• Exercise prompt: As the answer, set down the lines below from the one containing "Q: What does r2SCAN+D3(BJ)-ATM" through the one containing "γ_surf 1.43 J m⁻²", exactly and inclusively, and no others.

..........

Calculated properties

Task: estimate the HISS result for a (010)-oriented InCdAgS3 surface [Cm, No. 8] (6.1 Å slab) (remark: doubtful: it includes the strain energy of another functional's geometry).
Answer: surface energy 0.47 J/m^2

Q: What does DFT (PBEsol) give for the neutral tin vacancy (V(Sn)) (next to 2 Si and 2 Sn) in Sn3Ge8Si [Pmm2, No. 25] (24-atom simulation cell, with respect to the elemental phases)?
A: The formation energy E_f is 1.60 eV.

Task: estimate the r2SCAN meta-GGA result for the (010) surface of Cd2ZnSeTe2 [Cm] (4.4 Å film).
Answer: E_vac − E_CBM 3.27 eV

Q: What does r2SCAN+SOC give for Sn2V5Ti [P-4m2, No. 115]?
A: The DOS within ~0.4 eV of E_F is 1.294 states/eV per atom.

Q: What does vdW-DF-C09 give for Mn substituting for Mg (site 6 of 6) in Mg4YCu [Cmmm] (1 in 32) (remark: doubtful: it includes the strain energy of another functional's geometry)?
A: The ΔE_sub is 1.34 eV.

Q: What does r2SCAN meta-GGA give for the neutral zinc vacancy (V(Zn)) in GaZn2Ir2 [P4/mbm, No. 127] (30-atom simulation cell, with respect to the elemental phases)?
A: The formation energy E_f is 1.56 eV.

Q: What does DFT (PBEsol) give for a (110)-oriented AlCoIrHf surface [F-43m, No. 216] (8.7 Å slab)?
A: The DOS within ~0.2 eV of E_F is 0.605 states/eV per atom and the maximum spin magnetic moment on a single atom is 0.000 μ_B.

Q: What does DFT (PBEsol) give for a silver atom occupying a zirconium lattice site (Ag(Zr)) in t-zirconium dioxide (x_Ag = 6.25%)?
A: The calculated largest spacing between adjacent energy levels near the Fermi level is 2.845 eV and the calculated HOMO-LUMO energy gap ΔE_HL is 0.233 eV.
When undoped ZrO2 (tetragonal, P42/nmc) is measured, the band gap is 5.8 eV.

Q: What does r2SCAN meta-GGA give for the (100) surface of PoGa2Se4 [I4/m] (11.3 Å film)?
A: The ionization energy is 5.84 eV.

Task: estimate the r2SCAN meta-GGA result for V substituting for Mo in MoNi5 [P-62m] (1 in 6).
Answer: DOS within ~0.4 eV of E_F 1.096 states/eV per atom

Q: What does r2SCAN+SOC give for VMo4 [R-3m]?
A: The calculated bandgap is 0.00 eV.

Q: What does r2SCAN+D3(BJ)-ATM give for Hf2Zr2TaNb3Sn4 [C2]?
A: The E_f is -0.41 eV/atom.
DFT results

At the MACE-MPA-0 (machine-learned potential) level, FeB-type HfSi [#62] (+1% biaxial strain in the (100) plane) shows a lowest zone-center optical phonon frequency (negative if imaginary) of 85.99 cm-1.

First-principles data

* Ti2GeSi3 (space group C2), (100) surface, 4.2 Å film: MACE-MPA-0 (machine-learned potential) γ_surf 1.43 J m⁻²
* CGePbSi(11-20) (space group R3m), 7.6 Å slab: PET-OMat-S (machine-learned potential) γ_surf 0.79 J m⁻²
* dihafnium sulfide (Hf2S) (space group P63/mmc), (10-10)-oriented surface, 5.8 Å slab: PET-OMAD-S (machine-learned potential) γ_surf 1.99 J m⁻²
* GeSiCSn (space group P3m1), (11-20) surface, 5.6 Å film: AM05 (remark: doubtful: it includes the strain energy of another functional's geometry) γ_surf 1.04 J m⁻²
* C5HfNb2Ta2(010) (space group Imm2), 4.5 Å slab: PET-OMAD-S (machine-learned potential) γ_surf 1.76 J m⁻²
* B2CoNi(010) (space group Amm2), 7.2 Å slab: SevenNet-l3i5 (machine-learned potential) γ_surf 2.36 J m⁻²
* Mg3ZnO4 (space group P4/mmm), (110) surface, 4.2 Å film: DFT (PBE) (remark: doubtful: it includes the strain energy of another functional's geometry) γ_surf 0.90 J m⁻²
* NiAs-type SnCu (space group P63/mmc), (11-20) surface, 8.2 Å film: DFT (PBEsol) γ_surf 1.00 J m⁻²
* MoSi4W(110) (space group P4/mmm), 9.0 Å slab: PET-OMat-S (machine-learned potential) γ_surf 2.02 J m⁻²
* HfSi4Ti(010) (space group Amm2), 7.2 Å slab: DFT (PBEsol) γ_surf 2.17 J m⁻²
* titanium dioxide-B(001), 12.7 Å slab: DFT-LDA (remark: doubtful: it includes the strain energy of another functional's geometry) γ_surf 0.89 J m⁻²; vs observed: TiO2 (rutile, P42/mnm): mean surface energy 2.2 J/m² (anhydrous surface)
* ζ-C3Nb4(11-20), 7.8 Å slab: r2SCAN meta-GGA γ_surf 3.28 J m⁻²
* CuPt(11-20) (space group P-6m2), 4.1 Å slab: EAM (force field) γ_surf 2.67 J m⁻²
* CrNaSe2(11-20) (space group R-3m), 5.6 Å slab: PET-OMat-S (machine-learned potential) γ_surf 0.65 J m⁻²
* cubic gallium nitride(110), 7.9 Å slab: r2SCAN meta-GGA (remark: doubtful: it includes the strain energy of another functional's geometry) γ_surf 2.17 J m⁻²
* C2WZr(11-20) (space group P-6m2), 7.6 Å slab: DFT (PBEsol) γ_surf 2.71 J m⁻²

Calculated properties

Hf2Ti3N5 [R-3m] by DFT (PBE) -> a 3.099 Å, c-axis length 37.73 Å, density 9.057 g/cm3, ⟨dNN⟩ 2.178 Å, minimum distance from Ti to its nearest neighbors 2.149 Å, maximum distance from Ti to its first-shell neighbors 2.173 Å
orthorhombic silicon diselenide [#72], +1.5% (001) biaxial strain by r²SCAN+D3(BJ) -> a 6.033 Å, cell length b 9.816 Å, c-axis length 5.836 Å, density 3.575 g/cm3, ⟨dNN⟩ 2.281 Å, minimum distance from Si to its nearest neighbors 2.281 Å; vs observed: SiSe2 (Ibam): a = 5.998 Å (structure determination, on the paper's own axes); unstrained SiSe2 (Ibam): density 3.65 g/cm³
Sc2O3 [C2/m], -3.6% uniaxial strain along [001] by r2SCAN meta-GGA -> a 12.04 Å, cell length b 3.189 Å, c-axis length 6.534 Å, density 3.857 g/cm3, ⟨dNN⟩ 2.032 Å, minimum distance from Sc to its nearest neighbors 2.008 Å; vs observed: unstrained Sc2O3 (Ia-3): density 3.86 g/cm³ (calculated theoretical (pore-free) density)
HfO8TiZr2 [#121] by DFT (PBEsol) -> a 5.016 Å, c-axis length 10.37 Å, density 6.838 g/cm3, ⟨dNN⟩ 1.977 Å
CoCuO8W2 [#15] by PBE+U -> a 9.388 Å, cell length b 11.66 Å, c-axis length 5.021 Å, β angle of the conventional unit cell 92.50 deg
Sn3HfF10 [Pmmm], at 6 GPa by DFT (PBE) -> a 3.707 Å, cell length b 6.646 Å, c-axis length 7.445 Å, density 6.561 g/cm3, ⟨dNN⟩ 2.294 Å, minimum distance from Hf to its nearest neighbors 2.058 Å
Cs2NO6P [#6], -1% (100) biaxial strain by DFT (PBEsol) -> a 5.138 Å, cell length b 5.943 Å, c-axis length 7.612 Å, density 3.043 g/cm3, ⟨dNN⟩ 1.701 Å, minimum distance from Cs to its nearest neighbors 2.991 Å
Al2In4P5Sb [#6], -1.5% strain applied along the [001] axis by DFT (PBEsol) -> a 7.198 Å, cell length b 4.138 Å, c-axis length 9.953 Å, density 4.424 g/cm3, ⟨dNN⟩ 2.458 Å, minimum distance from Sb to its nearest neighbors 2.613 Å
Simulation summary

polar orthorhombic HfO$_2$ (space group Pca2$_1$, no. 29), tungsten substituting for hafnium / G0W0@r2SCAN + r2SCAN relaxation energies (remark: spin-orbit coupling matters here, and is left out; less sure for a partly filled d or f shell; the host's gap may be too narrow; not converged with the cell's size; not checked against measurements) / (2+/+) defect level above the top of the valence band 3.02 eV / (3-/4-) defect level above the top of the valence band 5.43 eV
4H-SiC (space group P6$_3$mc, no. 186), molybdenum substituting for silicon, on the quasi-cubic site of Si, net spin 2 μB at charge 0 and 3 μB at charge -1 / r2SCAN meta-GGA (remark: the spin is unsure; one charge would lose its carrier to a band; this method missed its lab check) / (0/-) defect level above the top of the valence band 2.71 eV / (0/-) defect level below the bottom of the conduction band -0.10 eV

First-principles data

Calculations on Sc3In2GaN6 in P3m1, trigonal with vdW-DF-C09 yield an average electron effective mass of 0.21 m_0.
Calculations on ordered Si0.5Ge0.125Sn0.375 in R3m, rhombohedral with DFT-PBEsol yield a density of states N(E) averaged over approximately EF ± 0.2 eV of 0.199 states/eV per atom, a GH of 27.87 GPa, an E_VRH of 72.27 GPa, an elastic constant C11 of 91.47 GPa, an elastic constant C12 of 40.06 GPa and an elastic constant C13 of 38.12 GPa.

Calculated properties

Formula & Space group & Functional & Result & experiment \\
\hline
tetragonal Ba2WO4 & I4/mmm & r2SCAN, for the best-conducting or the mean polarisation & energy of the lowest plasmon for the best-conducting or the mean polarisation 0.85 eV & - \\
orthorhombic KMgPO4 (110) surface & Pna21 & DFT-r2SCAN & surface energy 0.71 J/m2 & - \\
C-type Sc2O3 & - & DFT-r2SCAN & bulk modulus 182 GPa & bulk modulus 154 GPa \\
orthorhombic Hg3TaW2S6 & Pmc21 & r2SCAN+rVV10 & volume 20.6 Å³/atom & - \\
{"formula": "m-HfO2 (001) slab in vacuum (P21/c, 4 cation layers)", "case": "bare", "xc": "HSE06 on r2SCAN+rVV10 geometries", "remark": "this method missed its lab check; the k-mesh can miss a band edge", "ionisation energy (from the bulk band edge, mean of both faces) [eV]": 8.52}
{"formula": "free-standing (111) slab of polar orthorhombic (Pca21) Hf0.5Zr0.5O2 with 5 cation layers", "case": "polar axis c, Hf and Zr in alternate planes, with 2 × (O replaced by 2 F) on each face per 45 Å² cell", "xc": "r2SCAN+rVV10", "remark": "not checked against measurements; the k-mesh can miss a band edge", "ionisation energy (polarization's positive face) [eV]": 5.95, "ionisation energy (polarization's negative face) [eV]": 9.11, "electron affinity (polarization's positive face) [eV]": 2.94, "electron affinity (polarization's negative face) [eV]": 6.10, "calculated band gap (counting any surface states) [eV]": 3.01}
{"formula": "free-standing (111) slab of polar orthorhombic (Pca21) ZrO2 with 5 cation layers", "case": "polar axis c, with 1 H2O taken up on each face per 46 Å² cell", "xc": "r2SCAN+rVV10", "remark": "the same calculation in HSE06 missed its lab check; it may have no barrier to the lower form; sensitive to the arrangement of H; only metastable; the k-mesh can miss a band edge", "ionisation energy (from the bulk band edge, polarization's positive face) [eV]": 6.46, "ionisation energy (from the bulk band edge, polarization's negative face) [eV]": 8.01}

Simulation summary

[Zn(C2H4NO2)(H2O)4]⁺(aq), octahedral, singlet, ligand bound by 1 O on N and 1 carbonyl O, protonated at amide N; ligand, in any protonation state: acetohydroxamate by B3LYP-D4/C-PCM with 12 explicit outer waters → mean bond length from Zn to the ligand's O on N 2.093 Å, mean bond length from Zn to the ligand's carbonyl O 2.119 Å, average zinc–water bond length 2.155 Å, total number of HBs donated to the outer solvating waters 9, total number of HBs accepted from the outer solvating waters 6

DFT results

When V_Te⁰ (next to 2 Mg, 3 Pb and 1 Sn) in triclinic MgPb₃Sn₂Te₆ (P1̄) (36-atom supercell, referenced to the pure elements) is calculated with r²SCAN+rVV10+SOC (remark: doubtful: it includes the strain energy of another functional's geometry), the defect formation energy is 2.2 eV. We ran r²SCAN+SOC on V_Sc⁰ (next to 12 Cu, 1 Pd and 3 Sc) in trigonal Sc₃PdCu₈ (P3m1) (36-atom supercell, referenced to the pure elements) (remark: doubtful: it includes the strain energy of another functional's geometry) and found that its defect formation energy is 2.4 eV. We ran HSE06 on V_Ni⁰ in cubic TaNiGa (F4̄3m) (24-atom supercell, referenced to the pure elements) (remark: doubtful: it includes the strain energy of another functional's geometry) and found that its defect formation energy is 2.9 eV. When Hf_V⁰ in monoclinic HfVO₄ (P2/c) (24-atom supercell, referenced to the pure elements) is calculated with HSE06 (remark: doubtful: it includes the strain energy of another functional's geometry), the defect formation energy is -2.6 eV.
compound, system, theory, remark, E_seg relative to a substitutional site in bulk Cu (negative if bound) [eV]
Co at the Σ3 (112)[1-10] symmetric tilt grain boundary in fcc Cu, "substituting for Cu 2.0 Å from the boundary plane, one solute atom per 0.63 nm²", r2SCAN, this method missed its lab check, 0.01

..........

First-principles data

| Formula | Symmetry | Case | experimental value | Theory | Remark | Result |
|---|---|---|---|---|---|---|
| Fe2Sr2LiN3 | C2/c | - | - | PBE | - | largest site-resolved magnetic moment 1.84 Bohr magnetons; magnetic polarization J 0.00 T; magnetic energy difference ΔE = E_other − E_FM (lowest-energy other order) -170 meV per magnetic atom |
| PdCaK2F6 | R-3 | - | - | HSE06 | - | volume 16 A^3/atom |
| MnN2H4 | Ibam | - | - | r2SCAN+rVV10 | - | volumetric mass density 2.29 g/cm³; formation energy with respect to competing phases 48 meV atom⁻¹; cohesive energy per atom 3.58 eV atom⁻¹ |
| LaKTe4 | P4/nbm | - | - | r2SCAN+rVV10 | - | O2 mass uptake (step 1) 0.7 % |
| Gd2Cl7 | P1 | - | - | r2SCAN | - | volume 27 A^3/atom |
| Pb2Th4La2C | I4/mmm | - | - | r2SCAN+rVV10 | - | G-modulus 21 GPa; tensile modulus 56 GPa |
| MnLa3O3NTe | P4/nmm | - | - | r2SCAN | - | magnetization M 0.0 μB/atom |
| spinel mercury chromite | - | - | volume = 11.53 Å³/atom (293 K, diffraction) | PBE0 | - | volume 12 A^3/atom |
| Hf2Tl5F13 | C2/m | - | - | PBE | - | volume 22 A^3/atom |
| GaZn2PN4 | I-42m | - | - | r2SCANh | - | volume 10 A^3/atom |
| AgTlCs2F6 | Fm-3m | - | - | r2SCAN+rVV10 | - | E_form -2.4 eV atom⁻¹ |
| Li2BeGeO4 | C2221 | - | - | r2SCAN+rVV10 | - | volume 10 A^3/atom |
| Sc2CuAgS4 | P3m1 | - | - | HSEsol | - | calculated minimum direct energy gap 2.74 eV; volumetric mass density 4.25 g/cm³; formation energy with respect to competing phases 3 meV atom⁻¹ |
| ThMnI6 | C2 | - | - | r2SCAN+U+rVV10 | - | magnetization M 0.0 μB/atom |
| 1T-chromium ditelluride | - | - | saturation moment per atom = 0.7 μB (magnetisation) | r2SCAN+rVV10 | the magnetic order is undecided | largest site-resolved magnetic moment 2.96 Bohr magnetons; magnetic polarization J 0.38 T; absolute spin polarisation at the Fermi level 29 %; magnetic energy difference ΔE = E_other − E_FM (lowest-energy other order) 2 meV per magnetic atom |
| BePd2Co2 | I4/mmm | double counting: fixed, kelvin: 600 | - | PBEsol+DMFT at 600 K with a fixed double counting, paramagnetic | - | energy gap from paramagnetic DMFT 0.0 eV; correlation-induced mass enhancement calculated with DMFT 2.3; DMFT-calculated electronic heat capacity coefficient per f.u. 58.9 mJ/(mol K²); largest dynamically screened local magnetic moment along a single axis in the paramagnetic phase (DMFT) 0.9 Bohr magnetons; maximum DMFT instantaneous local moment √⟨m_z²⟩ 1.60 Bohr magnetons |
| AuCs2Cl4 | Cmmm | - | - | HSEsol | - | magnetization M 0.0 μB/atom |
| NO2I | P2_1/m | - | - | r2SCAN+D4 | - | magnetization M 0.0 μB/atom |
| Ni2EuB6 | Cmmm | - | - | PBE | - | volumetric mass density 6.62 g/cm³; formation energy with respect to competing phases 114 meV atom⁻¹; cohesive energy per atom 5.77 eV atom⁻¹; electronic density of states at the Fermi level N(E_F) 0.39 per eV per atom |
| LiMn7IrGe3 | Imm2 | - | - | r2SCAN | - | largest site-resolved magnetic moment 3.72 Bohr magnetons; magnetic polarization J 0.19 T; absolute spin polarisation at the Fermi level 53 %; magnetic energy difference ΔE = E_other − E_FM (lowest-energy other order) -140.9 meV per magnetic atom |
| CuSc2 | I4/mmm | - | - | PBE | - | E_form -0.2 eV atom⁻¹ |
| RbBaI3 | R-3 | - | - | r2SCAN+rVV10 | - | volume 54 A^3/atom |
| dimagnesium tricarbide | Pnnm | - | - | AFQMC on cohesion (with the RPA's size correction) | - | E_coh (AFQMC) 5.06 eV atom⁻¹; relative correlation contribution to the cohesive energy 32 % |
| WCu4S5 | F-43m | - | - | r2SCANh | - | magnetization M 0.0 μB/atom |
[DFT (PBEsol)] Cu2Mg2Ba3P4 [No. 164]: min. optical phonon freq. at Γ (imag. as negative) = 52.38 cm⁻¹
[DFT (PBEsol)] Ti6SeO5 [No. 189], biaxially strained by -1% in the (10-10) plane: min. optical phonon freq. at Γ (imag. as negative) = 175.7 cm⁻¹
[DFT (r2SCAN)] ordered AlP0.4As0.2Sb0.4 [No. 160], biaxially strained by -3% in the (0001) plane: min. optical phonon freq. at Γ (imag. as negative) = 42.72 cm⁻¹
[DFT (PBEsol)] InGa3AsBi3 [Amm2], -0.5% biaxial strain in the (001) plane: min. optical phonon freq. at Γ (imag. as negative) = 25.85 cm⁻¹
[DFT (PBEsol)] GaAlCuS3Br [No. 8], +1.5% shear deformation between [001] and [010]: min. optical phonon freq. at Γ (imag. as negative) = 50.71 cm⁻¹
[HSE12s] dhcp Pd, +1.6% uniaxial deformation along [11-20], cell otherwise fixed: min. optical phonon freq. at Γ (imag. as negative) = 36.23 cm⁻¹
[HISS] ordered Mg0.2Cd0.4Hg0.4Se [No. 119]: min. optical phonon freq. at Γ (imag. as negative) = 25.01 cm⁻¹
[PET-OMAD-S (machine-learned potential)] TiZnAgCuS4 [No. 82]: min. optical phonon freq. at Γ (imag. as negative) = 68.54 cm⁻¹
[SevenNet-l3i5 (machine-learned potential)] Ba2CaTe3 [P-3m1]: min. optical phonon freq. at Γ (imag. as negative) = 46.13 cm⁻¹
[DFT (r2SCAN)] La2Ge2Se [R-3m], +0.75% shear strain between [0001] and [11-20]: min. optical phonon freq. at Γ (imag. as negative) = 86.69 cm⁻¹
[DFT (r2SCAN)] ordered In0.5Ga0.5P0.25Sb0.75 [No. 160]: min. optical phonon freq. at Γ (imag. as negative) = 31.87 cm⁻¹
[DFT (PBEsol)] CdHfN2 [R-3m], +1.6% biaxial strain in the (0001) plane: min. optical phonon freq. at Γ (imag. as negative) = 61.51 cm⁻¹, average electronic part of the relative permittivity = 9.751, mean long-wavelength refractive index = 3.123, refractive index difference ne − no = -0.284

..........

• The answer:
Q: What does r2SCAN+D3(BJ)-ATM give for Hf2Zr2TaNb3Sn4 [C2]?
A: The E_f is -0.41 eV/atom.
DFT results

At the MACE-MPA-0 (machine-learned potential) level, FeB-type HfSi [#62] (+1% biaxial strain in the (100) plane) shows a lowest zone-center optical phonon frequency (negative if imaginary) of 85.99 cm-1.

First-principles data

* Ti2GeSi3 (space group C2), (100) surface, 4.2 Å film: MACE-MPA-0 (machine-learned potential) γ_surf 1.43 J m⁻²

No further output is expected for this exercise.